Evaluating vs reading modes
A page-layout that allows you to evaluate an article (on the left), might also support other interaction modes (such as ‘Browsing’, ‘Research Gathering’ or ‘Checking’…). Meanwhile, a page-layout optimised for reading the article would probably only support that activity.
The design on the left provides all the data you would need to understand the article in a variety of contexts (title, author, date and other meta data – followed by the first para or so – then a link to read more – then links to other similar articles). There are lots of choices available which make the page work well in multiple contexts.
‘Evaluating’ is a far less linear process than ‘Reading’. Most users prefer the freedom to dart around the page, taking in the bits of data that are important to them. They are combining separate pieces of information together in order to make their assessment on whether the article is worth reading or not.
We might imagine that if the user selects a ‘read more’ link, they are signaling their desire to shift into ‘reading mode’ – the design on the right, where all metadata, links and recommended articles are removed in favour of nice big text.
Sorting vs composing modes
In this example, we can see a similar contrast in the amount of choices that are suitable to a ‘sorting’ experience vs a ‘composing’ experience.
The layout on the left allows you to scan through an email at a time. There are lots of controls at the top of the window, that would help you to search, to apply various filters and sorting orders etc. Meanwhile, the layout on the left makes all that unavailable, whilst email composition is underway.

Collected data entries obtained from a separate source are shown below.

Estimates, from a fitted model

For each compound: ML-estimated volume per atom [Å³]; ML-estimated Debye temperature [kelvin]; ML-estimated melting point [kelvin]; ML-estimated formation enthalpy [eV per atom]
Cd2Zn3Dy6Sr3O17 is 13.51 381 1906 -3.00
CsH5B9NCl5 (space group P4/nmm) is 16.21 220 601 -0.72
Mo4CaH4O6 is 10.20 404 1073 -1.48
CaHNaSe4Si is 23.1 225 945 -1.07
Fe2MnCa2HO9 is 11.37 460 1352 -2.07
La3YbBCl3 is 25.8 223 1425 -1.76
Ir2H7B3S is 9.65 295 770 -0.24
Tb2H3Si9 (space group Cmcm) is 15.55 453 1112 -0.22
Zr0.85Ba0.15O2 is 12.78 510 2398 -3.74
Sc3Ti8Ga3Rh10 is 15.40 365 1728 -0.84
AgMoHP2O9 is 12.46 338 856 -1.91
ZnTlCaAs2H3O10 is 11.51 349 1006 -1.59
NaSi5O4N2H5 is 12.62 420 744 -1.39
CuTeH9C4Cl is 11.46 229 430 -0.08
ZnCd is 18.45 247 591 -0.02
H7Si5Cl3N2 is 16.57 259 441 -0.45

Investigating vs retrieving modes
Imagine you deal with complaints as part of your job. You have a case management system that allows you to retrieve cases and then to investigate them.
Unlike the other two examples, I’m imagining here that you move from a focused linear mode (retrieving) to free browsing / non-linear mode (investigating). As such, you start with a simple screen – where nothing can happen except for a search. You later move into viewing all facets of a particular complaint (details, history, the actions taken, etc). Here you’d also want the freedom to move around as you see fit. Each piece of data would be a clue leading you to others, until you managed to build up a full picture of the complaint.
Attributes of a great modal interaction
With those three examples in mind, let’s think about the qualities we should look out for in a modal interaction. Here’s a first stab:
Modal interactions should:
- Be focused steps for a single task
- Minimise options (that distract from the task)
- Be easy to exit safely
- Be easy to resume activity before modal moment
- Stay flat (a sequence of screens shouldn’t have a hierarchy)
- Not be nested (no modal within modals)
- Be kept simple (not too many templates)
- Be triggered by the user or be a welcome intervention
- Be rarely used (users prefer freedom most of the time – though perhaps this is changing slowly as our algorithms improve – more on this below)
- Feature layouts and transition styles that aide awareness of the temporary context shift
- Be easy to complete without access to rest of system
- Conclude with showing the effects of the user’s action back in the non-modal world
When to trigger a modal moment on behalf of the user?
I suspect the answer to this is still – very occasionally. Though things are certainly progressing (just contrast Clippy’s attempt to help with the much more recent inventions of Google Maps – see example below).
Even in cases where the technology is available, users may still be slow to welcome too much intervention from our AI friends (unless the value exchange for the interruption is really high).
Much of what we provide users with still has to cater for lots of possible variation in terms of context and need. There is often no better tool for coping with that complexity than the human brain.
Naturally this depends on how we define ‘complexity’. Computers are brilliant (and getting better) at handling some types of complexity, while humans are better at others. The key things for now, might be to remember that modeless design is still where most of the action is – unless the user explicitly tells us that they want to shift modes.